Friday, September 2, 2016

National parks in the Netherlands

Wolff en Hoeck in de Purmer: Jan van der Heijden (1678) (courtesy SKBL)
Over at Environmental History Resources, Jan Oosthoek recently posted "Cultured nature: The Nature Scenery Act of the Netherlands", based on his podcast interview with Wybren Verstegen, whose article, "The Nature Scenery Act of 1928 in the Netherlands", was published last year in Forest History Today. There's also a video. Oosthoek writes:
When thinking of national parks most people think of famous examples like Yellow Stone and Yosemite in the United States or the Serengeti in Tanzania. These parks are large in scale with an emphasis on wild life conservation and the preservation of scenic landscapes. Human activity and presence are restricted and regulated and people are visitors.

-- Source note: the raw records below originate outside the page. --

Simulation summary

orthorhombic ordered Ge0.75Si0.25O2 (Immm), -3.6% [100] uniaxial strain, lateral dimensions fixed by PET-OMat-S+D3(BJ) (machine-learned potential) → E(ε) − E(0) 22.25 meV atom⁻¹, stress along the uniaxial loading direction (positive for tension) -22.52 GPa
monoclinic P4S5 (P21/m), sheared by +5.4% between the [100] and [010] axes by r2SCAN+D3(BJ) (remark: doubtful) → direction-averaged hole mass m_h (harmonic mean) 1.417 m_e
K2ClBr (P4/mmm) by DFT-PBE → lattice parameter a 4.632 Å, lattice constant c 6.550 Å, crystal density 2.287 g/cc, average distance from each atom to its closest neighbor 3.275 Å, d_min(Br–first shell) 3.275 Å, largest Br–ligand distance in the first coordination shell 3.275 Å
monoclinic Cs2VW3O12 (Cm) by PBE+U → enthalpy of formation -2.36 eV per atom
trigonal MgGeN2 (P3m1) by DFT-PBE → enthalpy of formation -0.34 eV per atom
wurtzite MnN, under biaxial strain of -1% in the (0001) plane by DFT (r2SCAN) → electronic DOS in a window of about ±0.2 eV centered on the Fermi energy 0.482 states/eV per atom, mean magnitude of the group velocity on the Fermi surface 4.006 10⁵ m/s, spin polarization near E_F 9.42 %, maximum site-projected spin moment 2.192 μB [measured: unstrained MnN (θ, tetragonally distorted rocksalt, I4/mmm): ordered moment = 3.3 μB (for Mn, 298 K, neutron powder diffraction)]
monoclinic Li2TeO3 (C2/c), under biaxial strain of -1.2% in the (001) plane by PBE+D3(BJ) (remark: doubtful) → direction-averaged hole mass m_h (harmonic mean) 2.774 m_e
Y2Al3BN6 (Cm) by DFT-PBEsol → average volume per atom 11.6 Å^3/atom
rhombohedral ordered Cs0.5Rb0.5Cl (R-3m) by HSE06@PBE → theoretical minimum vertical band gap 6.089 eV
orthorhombic ZrNb2N3 (Immm), under biaxial strain of +1.2% in the (100) plane by LDA (VWN) → electronic DOS in a window of about ±0.2 eV centered on the Fermi energy 0.389 states/eV per atom
zinc-blende GaP (F-43m) by HSEsol → theoretical minimum vertical band gap 2.791 eV [measured: smallest direct gap = 2.8 eV]
Hf3Ta2NbC6 (C2/m), -2% biaxial strain in the (001) plane by PET-MAD-S 1.6 (machine-learned potential) → average volume per atom 11.4 Å^3/atom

In smaller and densely populated countries like Britain or the Netherlands, the creation of large national parks is complicated. In these countries landscapes are far from natural and humans are part of the fabric of the landscape. For this reason, it is difficult to restrict human access and activities to create national parks.
In the Netherlands nature and human activity are almost inseparable because about half of the country is at or below sea level and is reclaimed or drained. Consequently, the landscape of the Netherlands is mostly the product of human intervention and can therefore be described as a cultural artefact. As a result, formal protection of landscapes and wildlife came late. One of the early attempts to create protected conservation areas came in 1928 with the Natuurschoonwet, freely translated as Nature Scenery Act. This Act was mostly about protecting country houses set in park like settings.
As Oosthoek himself notes in the video, even in the US park landscapes are far from natural. But, as anyone who has visited parks in the US and in Europe knows, there is a big difference in the degree to which parks aspire to a wild or "natural" aesthetic on the two continents, with European parks tending to distinguish far less sharply than their American counterparts between nature and culture.